We have a large granite field-stone fireplace at the cottage. I did some re-pointing in August but I'll have more to do come spring. We don't use it because of insurance hassles, no company will insure us as there is no insert. We do however have a wood stove for heating. You've got me thinking however of doing something along the lines of what you have. Thanks for sharing.

 

woodsroad

Lifer
Oct 10, 2013
11,754
16,015
SE PA USA
Thanks!
It took me a year to finish it, so I only really see the transformation when I look at the pictures.
The mantle and hearth are bluestone, easy to come by around here.

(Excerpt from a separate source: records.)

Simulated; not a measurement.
{"formula": "Mn3Ti3Sb2O16", "space_group": "P1", "property": "magnetic ordering temperature, exchange couplings and magnons", "method": {"name": "r²SCAN+U (U = 1.7 eV on Mn and 1.4 eV on Ti) fit to collinear orders' energies, with a classical Monte Carlo", "program": "The DFT code and UppASD 6.0.2", "known_error": "On oxides and fluorides with a U it was mostly too low, and came within a quarter of the measured ordering temperature for 7 of 9 in our first test but only 1 of 11 in a second, where it gave 0.1 to 2 times the measured one, and it was far too high for a ferromagnetic iodide."}, "notes": ["The couplings are from the energies of collinear orders, with the relaxed crystal held. 45 runs were made, in cells of up to 48 atoms. The k-meshes have 18 to 40 points.", "The Curie–Weiss temperature is much rougher than an ordering temperature, and can have the wrong sign where couplings compete.", "A coupling's neighbours are the number of such pairs that an atom of its first site has, on average.", "With a U the couplings and magnons may still be too strong. Classical spins order too low, which can hide that in the temperature.", "An element's sites are numbered as they come in the structure.", "The values leave out spin–orbit coupling.", "The remaining notes are on the crystal's structure and ground state.", "In our tests on oxides, the gap in r²SCAN with a U missed measured ones by 0.5 eV on average, and was about as often too wide as too narrow.", "r²SCAN+U can choose the wrong magnetic order, or give one to a crystal that really has none."], "structure": {"cell": {"a": 5.854, "b": 5.935, "c": 9.24, "alpha": 90.74, "beta": 90.37, "gamma": 119.03}, "sites": [["Mn", "1a", 0, 0, 0], ["Mn", "1a", 0.1642, 0.3296, 0.4961], ["Mn", "1a", 0.5014, 0.5122, 0.0025], ["Ti", "1a", 0.1729, 0.8293, 0.5043], ["Ti", "1a", 0.5116, 0.0179, 0.0018], ["Ti", "1a", 0.6717, 0.3353, 0.5036], ["Sb", "1a", 0.0106, 0.5103, 0.7814], ["Sb", "1a", 0.6627, 0.8143, 0.2781], ["O", "1a", 0.1716, 0.8349, 0.896], ["O", "1a", 0.1829, 0.3567, 0.889], ["O", "1a", 0.2949, 0.6711, 0.6369], ["O", "1a", 0.332, 0.1684, 0.5928], ["O", "1a", 0.3363, 0.1805, 0.0938], ["O", "1a", 0.3727, 0.6849, 0.1254], ["O", "1a", 0.504, 0.4984, 0.3932], ["O", "1a", 0.5067, 0.9856, 0.3958], ["O", "1a", 0.6667, 0.8259, 0.9016], ["O", "1a", 0.6794, 0.3415, 0.8955], ["O", "1a", 0.7853, 0.6513, 0.1316], ["O", "1a", 0.8036, 0.1093, 0.1344], ["O", "1a", 0.85, 0.6416, 0.6311], ["O", "1a", 0.8591, 0.2198, 0.6332], ["O", "1a", 0.9851, 0.9649, 0.3896], ["O", "1a", 0.9992, 0.4918, 0.398]], "relaxed_in": "r²SCAN+U (U = 1.7 eV on Mn and 1.4 eV on Ti)", "starting_structure": "a calculated one from the Alexandria database"}, "values": {"curie_temperature_K": 28, "mean_field_temperature_K": 73, "curie_weiss_temperature_K": 57, "model_keeps_the_order": true, "magnon_bandwidth_meV": 21, "spin_wave_stiffness_meV_Å2": 18, "exchange_stiffness_pJ_per_m": 0.29, "mean_spins_with_what_they_induce_μB": {"Mn1": 4.0, "Mn2": 4.0, "Mn3": 3.0}, "chief_couplings": [{"pair": "Mn1–Mn3", "distance_Å": 2.95, "neighbours": 1, "J_meV": 9.8}, {"pair": "Mn1–Mn3", "distance_Å": 3.03, "neighbours": 1, "J_meV": 7.0}, {"pair": "Mn1–Mn3", "distance_Å": 5.02, "neighbours": 1, "J_meV": 0.05}, {"pair": "Mn1–Mn3", "distance_Å": 5.14, "neighbours": 1, "J_meV": 0.23}, {"pair": "Mn1–Mn2", "distance_Å": 4.86, "neighbours": 1, "J_meV": 0.08}, {"pair": "Mn1–Mn2", "distance_Å": 4.99, "neighbours": 1, "J_meV": -0.14}, {"pair": "Mn1–Mn2", "distance_Å": 6.47, "neighbours": 1, "J_meV": 0.47}, {"pair": "Mn1–Mn2", "distance_Å": 6.47, "neighbours": 1, "J_meV": 0.14}, {"pair": "Mn1–Mn2", "distance_Å": 6.47, "neighbours": 1, "J_meV": 0.1}, {"pair": "Mn1–Mn2", "distance_Å": 6.53, "neighbours": 1, "J_meV": 0.44}, {"pair": "Mn2–Mn3", "distance_Å": 4.9, "neighbours": 1, "J_meV": -0.07}, {"pair": "Mn2–Mn3", "distance_Å": 4.96, "neighbours": 1, "J_meV": 0.41}, {"pair": "Mn2–Mn3", "distance_Å": 6.35, "neighbours": 1, "J_meV": 1.3}, {"pair": "Mn2–Mn3", "distance_Å": 6.4, "neighbours": 1, "J_meV": 0.17}, {"pair": "Mn2–Mn3", "distance_Å": 6.5, "neighbours": 1, "J_meV": 0.7}, {"pair": "Mn2–Mn3", "distance_Å": 6.56, "neighbours": 1, "J_meV": 0.07}, {"pair": "Mn1–Mn1", "distance_Å": 5.85, "neighbours": 2, "J_meV": -0.33}, {"pair": "Mn1–Mn1", "distance_Å": 5.93, "neighbours": 2, "J_meV": 0.8}, {"pair": "Mn1–Mn1", "distance_Å": 5.98, "neighbours": 2, "J_meV": 1.1}, {"pair": "Mn2–Mn2", "distance_Å": 5.85, "neighbours": 2, "J_meV": -0.24}, {"pair": "Mn2–Mn2", "distance_Å": 5.93, "neighbours": 2, "J_meV": 1.7}, {"pair": "Mn2–Mn2", "distance_Å": 5.98, "neighbours": 2, "J_meV": 0.38}, {"pair": "Mn3–Mn3", "distance_Å": 5.93, "neighbours": 2, "J_meV": -0.44}, {"pair": "Mn3–Mn3", "distance_Å": 5.98, "neighbours": 2, "J_meV": 0.09}]}, "ground_state": {"method": "r²SCAN+U", "program": "dft", "energy_above_hull_meV_per_atom": 111, "magnetic_order": "ferromagnetic"}, "notes_on_the_results": {"notes": ["They are fitted to E = −Σ J e·e over pairs of unit vectors, so a positive J favours parallel spins. There are 25 couplings, out to 6.6 Å, which take in those of longer bonds. Of the couplings, 1 is too small to tell from none, and taken as none. The fit misses the energies by 0.04 meV per spin, where those energies span 14 meV per spin.", "All of one atom's couplings add up to: Mn1 +21.2, Mn2 +7.31, Mn3 +18.9 meV.", "In the model this order is stable against every small turn, so no spiral, canting or other order lies lower.", "The magnons are from linear spin-wave theory without anisotropy. Their stiffness is the geometric mean of three principal values that run from 8.1 to 48 meV Å².", "With the same couplings, quantum spins that all had one S would have mean-field and Curie–Weiss temperatures (S + 1)/S times as large as these classical ones. But the model's moments differ in size, and if the real spins do too, no such factor holds."]}, "run_times": {"this_property": ["r²SCAN+U single point, 45 runs (spin-polarised): from 17 s (24 atoms, 40 k-points) to 92 s (48 atoms, 24 k-points) on 16 vCPUs, summing to 28 min.", "UppASD, classical Heisenberg Monte Carlo temperature scan with the model's ground state and spin waves (3 spins and 24 couplings per cell, supercells of some thousands of spins): 26 s on 16 vCPUs (AMD EPYC).", "Together these used 7.7 vCPU-hours."]}}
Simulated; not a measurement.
{"formula": "HgCdS2", "space_group": "Pmn2_1", "property": "point defect", "of": {"defect": "F on S's site", "site": ["S", "2a", 0, 0.4207, 0.1242]}, "method": {"name": "HSE06 supercell at one k-point, with the atoms held where r²SCAN+rVV10 left them after a search in PBEsol, and corrected for its size", "program": "VASP 6.6.1, with our DFT code for the band gap and the permittivities, and pydefect 0.10.1 for the correction", "known_error": "Twenty donors' levels were 0.13 eV from measured ones on average, but the eight deeper than 0.1 eV were 0.3 off and the worst 1.2."}, "notes": ["Charges from +1 to −1 were calculated, in a supercell of 48 atoms whose images lie 9.9 Å apart. There, at one mean-value k-point, away from Γ, VASP relaxed eleven defect structures with PBEsol, and then, with r²SCAN+rVV10, the best at each charge that the defect held. A relaxation stops, often at its first step in the second functional, once it is predicted to gain under 4 meV more in the first or 8 meV in the second, and that gain is counted. One that runs out of steps may have up to 50 meV left. The size correction (after Kumagai and Oba) uses a static permittivity of 12.4 to 14.1 by axis. Of two sites it is on the one that is lowest at a charge of +1, by 0.04 eV in PBEsol. Its other charges were started only there, and on another site its levels may differ.", "Only the nearest neighbours are listed, so longer bonds may be left out.", "A shallow level's depth isn't the hybrid's own, since the model takes its mass and permittivity from the study in r²SCAN.", "The remaining notes are on the crystal's structure and ground state.", "Without spin–orbit coupling, a narrow gap in r²SCAN+rVV10 of a compound of Sb, Te, Hg or Tl can be too wide as well as too narrow."], "caution": "Some of these results are doubtful; see the notes after them.", "values": {"host_band_gap_eV": 1.24, "stable_charges": [1, 0], "transition_levels": [{"charges": "+1/0", "above_valence_band_eV": 1.24, "below_conduction_band_eV": 0.0, "kind": "shallow donor"}]}, "structure": {"cell": {"a": 4.162, "b": 7.18, "c": 6.78}, "sites": [["Hg", "2a", 0, 0.0849, 0], ["Cd", "2a", 0, 0.4174, 0.4981], ["S", "2a", 0, 0.0846, 0.6222], ["S", "2a", 0, 0.4207, 0.1242]], "relaxed_in": "r²SCAN+rVV10", "starting_structure": "a calculated one from the Alexandria database"}, "ground_state": {"method": "r²SCAN+rVV10", "program": "our DFT code", "energy_above_hull_meV_per_atom": 25, "magnetic_order": "none"}, "notes_on_the_results": {"notes": ["VASP then ran HSE06 on three of the defect's structures and on the perfect cell, with the atoms held. Those are the states that were stable in r²SCAN or might become so, and the hybrid hasn't tested any other charge. The valence-band top is the perfect cell's highest level, moved by r²SCAN's step from its k-point to the true top, and the gap of 1.2 eV is HSE06's by our DFT code. These values leave out spin–orbit coupling, which narrows the ground state's gap by 0.02 eV.", "As the Fermi level rises through the gap, the defect's charge goes from +1 to 0. (+1/0) is shallow: no deeper state of its electron was found, and a hydrogen-like model with a calculated band mass of 0.11 free-electron masses binds it by under 0.01 eV. No negative state was found to be stable in the gap (though the crossing (+1/−1) lies only 0.32 eV inside the conduction band).", "Counting from the valence-band top, the study from r²SCAN+rVV10's energies, in the same gap, has (+1/0) shallow, under 0.01 eV from the conduction-band bottom by a hydrogen-like model.", "At a charge of +1, it has 3 Cd at 2.35 Å, where S had 3 Cd at 2.53 Å and 1 Hg at 2.55 Å (of which 1 Hg is now 3.61 Å away), and lies 0.5 Å off the site.", "In HSE06 some of the charge is in a band at a charge of 0, so that state is left out.", "These further numbers aren't settled. A state at a charge of 0 isn't counted, since some of the charge is in a band. If it is counted, then by HSE06's own states, at +1, 0 and −1, (+1/0) lies 0.73 eV inside the conduction band. The energy of so spread an electron depends on the cell. At its one k-point, the perfect crystal's lowest empty level lies 1.07 eV above the conduction-band bottom, and the electron gains up to 0.11 eV by exchange with itself."]}, "run_times": {"this_property": ["Our DFT code, r²SCAN single point, 2 runs (8 atoms): 9 s (54 k-points) and 19 s (180 k-points) on 4 vCPUs (AMD EPYC).", "Our DFT code, r²SCAN single point with band energies (8 atoms, 128 k-points, bands at 142 k-points): 17 s on 16 vCPUs (AMD EPYC).", "Our DFT code, r²SCAN single point with band energies, 2 runs (8 atoms, bands at 4 k-points): 15 s (108 k-points) and 17 s (128 k-points) on 4 vCPUs (AMD EPYC).", "Our DFT code, HSE06 single point (8 atoms, 108 k-points): 58 s on 16 vCPUs (AMD EPYC).", "Our DFT code, r²SCAN DFPT Γ-point phonons, permittivity and Born charges with their ground state (8 atoms, 180 k-points, further k-points of its own for the field's response): 65 s on 16 vCPUs (AMD EPYC).", "pydefect, finite-size charge corrections, 12 runs: 2 s each on 4 vCPUs (AMD EPYC), summing to 24 s.", "Its runs, timed or not, include those on the perfect crystal, and the semilocal search for the defect's structures."]}}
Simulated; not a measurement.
{"formula": "Ba6Te2Se3S", "space_group": "C2/m", "property": "lattice thermal conductivity", "of": {"temperature_K": 300}, "method": {"name": "the phonons' Boltzmann equation with three-phonon, four-phonon and isotope scattering, and wave-like tunnelling between branches, on forces from r²SCAN+rVV10", "program": "The DFT code, phono3py 4.13 and FourPhonon 1.3, with our own scripts for the force constants", "known_error": "In our test of r²SCAN near 300 K on 44 crystals that are bonded in three dimensions, it lay typically 13% above single crystals' measured values and 50% above polycrystals', and one in ten was off by a factor of 2."}, "notes": ["Te and Se are ordered here on sites with like surroundings, over which a real sample may mix them at random. The conductivity is the ordered model's. Scattering by disorder is left out, so the disordered alloy's may be several times lower, above all where it mixes unlike masses.", "The conductivity is a mean over directions, for the perfect lattice as it is at 0 K, whether or not that survives to this temperature.", "The force constants were fitted to the forces in 118 randomly displaced supercells, with Born charges found by perturbation theory with r²SCAN.", "The strongest bonds set the cubic forces' share, which says little of a loosely held atom.", "The carriers' medians are weighted by the heat that each mode carries, and that of the free path needn't be the product of the other two. These medians follow whichever modes still carry the heat, so more scattering can raise them.", "Branches are counted from the lowest at each wavevector.", "The phonons' mesh has 714 wavevectors, and a listed mode's share of the heat is that of all its equivalent wavevectors together. The modes nearest Γ also stand for the longer waves that the mesh misses, so their shares, and those of the lowest frequencies, depend on the mesh.", "Tunnelling between branches is in the conductivity, and is left out of the shares of the heat and of the medians.", "An element's sites are numbered in the order in which the structure lists them.", "Wavevectors q are in the reciprocal axes of the conventional cell.", "The values leave out spin–orbit coupling.", "The remaining notes are on the crystal's structure and ground state.", "The gap in r²SCAN+rVV10 is typically 20 to 30% too narrow, by our tests.", "With spin–orbit coupling a gap in r²SCAN+rVV10 is usually too narrow, so it needn't be nearer the real one than the gap without."], "structure": {"cell": {"a": 20.69, "b": 4.741, "c": 9.51, "beta": 103.29}, "sites": [["Ba", "4i", 0.1621, 0, 0.0928], ["Ba", "4i", 0.1635, 0, 0.5714], ["Ba", "4i", 0.4968, 0, 0.7406], ["Te", "4i", 0.3336, 0, 0.1673], ["Se", "2a", 0, 0, 0], ["Se", "4i", 0.3327, 0, 0.6639], ["S", "2c", 0, 0, 0.5]], "relaxed_in": "r²SCAN+rVV10", "starting_structure": "a calculated one from the Alexandria database"}, "values": {"conductivity_W_per_m_K": 3.0, "conductivity_by_axis_W_per_m_K": {"a": 2.8, "b": 3.1, "c": 2.9}, "isotopically_pure_conductivity_W_per_m_K": 3.0, "conductivity_in_100_nm_grains_W_per_m_K": 2.0, "conductivity_by_axis_within_one_100_nm_grain_W_per_m_K": {"a": 1.8, "b": 2.2, "c": 2.1}, "frequency_below_which_heat_is_carried_in_100_nm_grains_cm-1": {"50%": 46, "90%": 87}, "percent_of_heat_by_the_lowest_three_branches_in_100_nm_grains": 54, "lattice_thermal_diffusivity_mm2_per_s": 2.8, "isochoric_heat_capacity_MJ_per_m3_K": 1.07, "heat_carriers": {"median_free_path_nm": 33, "median_speed_km_per_s": 1.7, "median_lifetime_ps": 17, "percent_of_heat_capacity_that_carries_half_the_heat": 2.3}, "frequency_below_which_heat_is_carried_cm-1": {"50%": 38, "90%": 81}, "percent_of_heat_by_frequency_cm-1": {"0 to 10": 8, "10 to 20": 13, "20 to 30": 17, "30 to 40": 16, "40 to 50": 17, "50 to 60": 10, "60 to 70": 5, "70 to 80": 4, "80 to 90": 4, "90 to 100": 2, "over 100": 3}, "percent_of_heat_by_branch": {"1": 33, "2": 19, "3": 14, "4": 6, "5": 4, "6": 2, "7 to 36": 21}, "modes_that_carry_the_most_heat": [{"branch": 1, "at": "q = (0, 1/17, 0)", "equivalent_wavevectors": 2, "frequency_cm-1": 7, "speed_km_per_s": 1.7, "lifetime_ps": 680, "percent_of_heat": 2.6}, {"branch": 2, "at": "q = (1/3, 0, 0)", "equivalent_wavevectors": 2, "frequency_cm-1": 9, "speed_km_per_s": 1.7, "lifetime_ps": 450, "percent_of_heat": 2.4}, {"branch": 1, "at": "q = (1/3, 0, 0)", "equivalent_wavevectors": 2, "frequency_cm-1": 9, "speed_km_per_s": 1.7, "lifetime_ps": 420, "percent_of_heat": 2.2}, {"branch": 1, "at": "q = (1/3, 1/17, −1/7)", "equivalent_wavevectors": 4, "frequency_cm-1": 14, "speed_km_per_s": 1.8, "lifetime_ps": 180, "percent_of_heat": 1.7}, {"branch": 1, "at": "q = (0, 1/17, 1/7)", "equivalent_wavevectors": 4, "frequency_cm-1": 12, "speed_km_per_s": 1.8, "lifetime_ps": 180, "percent_of_heat": 1.6}, {"branch": 2, "at": "q = (0, 1/17, 1/7)", "equivalent_wavevectors": 4, "frequency_cm-1": 12, "speed_km_per_s": 2.1, "lifetime_ps": 94, "percent_of_heat": 1.2}, {"branch": 1, "at": "q = (1/3, 1/17, 1/7)", "equivalent_wavevectors": 4, "frequency_cm-1": 16, "speed_km_per_s": 1.8, "lifetime_ps": 140, "percent_of_heat": 1.1}, {"branch": 3, "at": "q = (1/3, 0, −1/7)", "equivalent_wavevectors": 2, "frequency_cm-1": 23, "speed_km_per_s": 3.4, "lifetime_ps": 45, "percent_of_heat": 0.9}], "heat_capacity_weighted_anharmonic_linewidth_percent_of_frequency": 2.0, "cubic_forces_at_classical_thermal_displacements_percent_of_harmonic": 19, "four_phonon_percent_of_heat_carrying_phonons_scattering": 10, "tunnelling_percent_of_conductivity": 6}, "ground_state": {"method": "r²SCAN+rVV10", "program": "dft", "energy_above_hull_meV_per_atom": 27, "magnetic_order": "none"}, "notes_on_the_results": {"notes": ["The conductivity would be 13% higher without four-phonon scattering, and unchanged in the relaxation-time approximation.", "Our own correction for the longest sound waves, which phono3py's mesh samples poorly, gives 8% of the conductivity.", "The grains' walls are taken to scatter every phonon. The conductivity in grains includes 0.18 W/(m K) of tunnelling, which was calculated again with the walls' scattering added to the modes' widths. The values by axis within one grain include tunnelling.", "Tunnelling isn't calculated again for the mean values without four-phonon scattering and with one isotope of each element, but is held at 0.18 W/(m K).", "By the fitted force constants, the lowest optical mode at Γ is 41 cm⁻¹, moving the atoms mostly along b, with 55% of its kinetic energy on Ba (32% on Ba1 and 22% on Ba2), 31% on Te and 13% on Se (13% on Se2); and the lowest mode of the waves that double the cell, at the zone-boundary point q = (1, 0, 0), is 26 cm⁻¹, moving the atoms mostly along b, with 67% of its kinetic energy on Ba (39% on Ba3 and 15% on Ba1), 17% on Se (10% on Se1) and 13% on Te. Under 40 cm⁻¹ the fit can be off by tens of cm⁻¹, and can hide a weak instability. A mode can be low because its atoms are heavy, so these shares needn't show which atom is held most loosely.", "A separate calculation of its harmonic spectrum, by frozen waves, found no imaginary mode at its own wavevectors."]}, "run_times": {"this_property": ["Drawing of randomly displaced supercells: 1 s on 4 vCPUs (AMD EPYC).", "r²SCAN+rVV10 single point, 122 runs: from 8 s (36 atoms, 4 k-points) to 32 s (60 atoms, 2×2×2 k-mesh) on 16 vCPUs (AMD EPYC), summing to 35 min.", "r²SCAN DFPT permittivity and Born charges with their ground state (12 atoms, 36 k-points, further k-points of its own for the field's response): 61 s on 16 vCPUs (AMD EPYC).", "phono3py and FourPhonon, phonon Boltzmann transport with three-phonon scattering and randomly sampled four-phonon processes, after a fit of force constants to given forces (12 atoms, 714 three-phonon q-points): 4.5 min on 16 vCPUs (AMD EPYC).", "Together these used 11 vCPU-hours."]}}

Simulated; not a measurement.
{"formula": "PdPt14Ge", "space_group": "Cmmm", "property": "relaxed structure and formation energy", "method": {"name": "r²SCAN", "program": "our DFT code", "known_error": "On alloys and other crystals with few anions or none in our tests, it missed measured formation enthalpies by 0.05 eV per atom and volumes by 1.5% on average. Its competing phases and elements may have used any of our builds. Put on one zero, their energies agreed within 0.13 meV per atom in nine of ten, but about one magnetic run in fifty ended in another state."}, "notes": ["A learned potential took the relaxation's first steps, and DFT finished it. No distortion of lower symmetry was looked for, except any that an order of spins or orbitals brings, so the crystal may be unstable against one.", "The values with spin–orbit coupling rest on a further run, with no atom moved. All the others leave it out. In our tests on six compounds, our DFT code and VASP differed by 0.01 eV per atom on average in the coupling's effect on the formation energy.", "The hull is built from a list of measured and predicted phases of these elements, in the same method. Most of those were relaxed by a learned potential and then loosely by DFT, which in a few left the potential's cell as it was.", "In our tests the cohesive energies of 22 transition metals missed by 0.4 eV per atom on average, and a compound carries its elements' errors in proportion.", "The states at the Fermi level are averaged over about 0.1 eV.", "A label such as Pt1 counts that element's sites, in the structure's order.", "The formation energy is relative to fcc Pd (ferromagnetic in r²SCAN, unlike the real metal; the moments lower that metal by about 10 meV per Pd atom), fcc Pt and diamond Ge.", "Our list of phases has no other structure of this formula, so none was compared."], "structure": {"cell": {"a": 5.435, "b": 9.522, "c": 9.531}, "sites": [["Pd", "2a", 0, 0, 0], ["Pt", "2c", 0.5, 0, 0.5], ["Pt", "2d", 0, 0, 0.5], ["Pt", "4e", 0.25, 0.25, 0], ["Pt", "4f", 0.25, 0.25, 0.5], ["Pt", "8n", 0, 0.2476, 0.2499], ["Pt", "8o", 0.2535, 0, 0.2449], ["Ge", "2b", 0.5, 0, 0]], "relaxed_in": "r²SCAN", "before_relaxation": {"source": "a calculated one from the Alexandria database", "space_group": "Cmmm", "cell": {"a": 5.506, "b": 9.599, "c": 9.58}, "sites": [["Pd", "2a", 0, 0, 0], ["Pt", "2c", 0.5, 0, 0.5], ["Pt", "2d", 0, 0, 0.5], ["Pt", "4e", 0.25, 0.25, 0], ["Pt", "4f", 0.25, 0.25, 0.5], ["Pt", "8n", 0, 0.2473, 0.2499], ["Pt", "8o", 0.254, 0, 0.2452], ["Ge", "2b", 0.5, 0, 0]]}}, "values": {"formation_energy_eV_per_atom": -0.062, "energy_above_hull_meV_per_atom": 31, "cohesive_energy_eV_per_atom": 5.53, "band_gap_eV": 0.0, "states_at_fermi_level_per_eV_per_atom": 1.01, "unenhanced_sommerfeld_coefficient_mJ_per_K2_per_mol_of_atoms": 2.37, "density_g_per_cm3": 19.59, "volume_Å3_per_atom": 15.41, "magnetic_order": "none", "formation_energy_with_spin_orbit_eV_per_atom": -0.047, "band_gap_with_spin_orbit_eV": 0.0, "states_at_fermi_level_with_spin_orbit_per_eV_per_atom": 1.0, "dimensions_of_bonding": 3, "is_polar": false, "nearest_neighbours_Å": {"Pt–Pt": 2.68, "Pt–Ge": 2.69, "Pd–Pt": 2.71}, "neighbours": {"Pd": "8 Pt (4 at 2.71 and 4 at 2.74 Å) and 2 Ge at 2.72 Å", "Pt1, Pt2, Pt4 and Pt5": "10 Pt at 2.72 to 2.79 Å", "Pt3": "6 Pt (2 at 2.72 and 4 at 2.74 Å), 2 Pd at 2.74 Å and 2 Ge at 2.74 Å", "Pt6": "8 Pt at 2.68 to 2.79 Å, 1 Ge at 2.69 Å and 1 Pd at 2.71 Å", "Ge": "8 Pt (4 at 2.69 and 4 at 2.74 Å) and 2 Pd at 2.72 Å"}, "lowest_mixture_of_other_formulas": [{"formula": "Pt", "share_of_atoms": 0.812}, {"formula": "PdPtGe", "space_group": "P-62m", "share_of_atoms": 0.188, "formation_energy_eV_per_atom": -0.497, "structure_is_from": "Alexandria"}], "energy_above_that_mixture_meV_per_atom": 31}, "notes_on_the_results": {"notes": ["No lower state came from starting with parallel or opposed spins."]}, "run_times": {"relaxation_and_ground_state": ["The learned potential PET-MAD, first guess at the structure, which DFT may not use (16 atoms): 14 s on 4 vCPUs (AMD EPYC).", "Our DFT code, r²SCAN single point, 2 runs (16 atoms): 30 s (144 k-points, light settings) and 67 s (48 k-points, spin-polarised) on 4 vCPUs (Intel Xeon).", "Our DFT code, r²SCAN single point, 19 runs (16 atoms): from 13 s to 75 s (both of those: 144 k-points, spin-polarised, light settings) on 16 vCPUs (Intel Xeon), summing to 8.3 min.", "Our DFT code, r²SCAN relaxation, 2 runs (16 atoms): 22 s (180 k-points, 5 steps) and 65 s (864 k-points, 4 steps) on 16 vCPUs (Intel Xeon).", "Our DFT code, r²SCAN single point with band energies (16 atoms, 180 k-points, bands at 154 k-points): 37 s on 16 vCPUs (Intel Xeon).", "Our DFT code, r²SCAN single point with density of states (16 atoms, 81 k-points, 648-point k-mesh for the density of states): 27 s on 16 vCPUs (Intel Xeon).", "Our DFT code, r²SCAN+SOC single point with density of states (16 atoms, 81 k-points, 648-point k-mesh for the density of states): 1.9 min on 16 vCPUs (Intel Xeon).", "Together these used 3.5 vCPU-hours."]}}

After I sand blasted the granite, I chipped the pointing out, back to the mortar. It was interesting to find folded up wedges of old newspaper, in German script from the 1930's, wedged in to hold the stones in place while the mortar set. This was a predominantly Pennsylvania German area up through the 1970's, when the small farms staring closing down and folks "from away" started moving in to new subdivisions.
The chimney wasn't heat-tight (didn't have a cap on it until we bought the house), so we installed a liner, then had insulation blown around it. Since the chimney goes up the center of the house, it stays warm and draws very well. My only regret was that we should have gone with a somewhat larger stove. It's perfect for temps into the 20's, but below that we're running it too wide open and that isn't very efficient. We'll probably replace it over the summer with another Jotul.

 

jpmcwjr

Moderator
Staff member
May 12, 2015
24,694
27,275
Carmel Valley, CA
Super job. Getting rid of the Egyptian tomb accents around the box was a good move, and must have been fun! (OK, maybe color scheme of the original owner's druthers)

 

woodsroad

Lifer
Oct 10, 2013
11,754
16,015
SE PA USA
Bluto: Firewood is ash and hickory. Floor is oak.
John: Destructing things is always fun, up to a point. I used an air chisel on the firebrick and pointing, and I'm pretty sure that I did some permanent damage to my arm and shoulder!

 

bluto

Part of the Furniture Now
Aug 24, 2018
737
8
Nothing like a nice hardwood fire
We usually burn softwood and hardwood mixture , spruce , fir and birch , smells great

 

woodsroad

Lifer
Oct 10, 2013
11,754
16,015
SE PA USA
Bluto, just be sure to run the stack super hot once a day to burn out the creosote, especially if your chimney is on an outside wall. Like a pipe, the goop condenses on cold surfaces.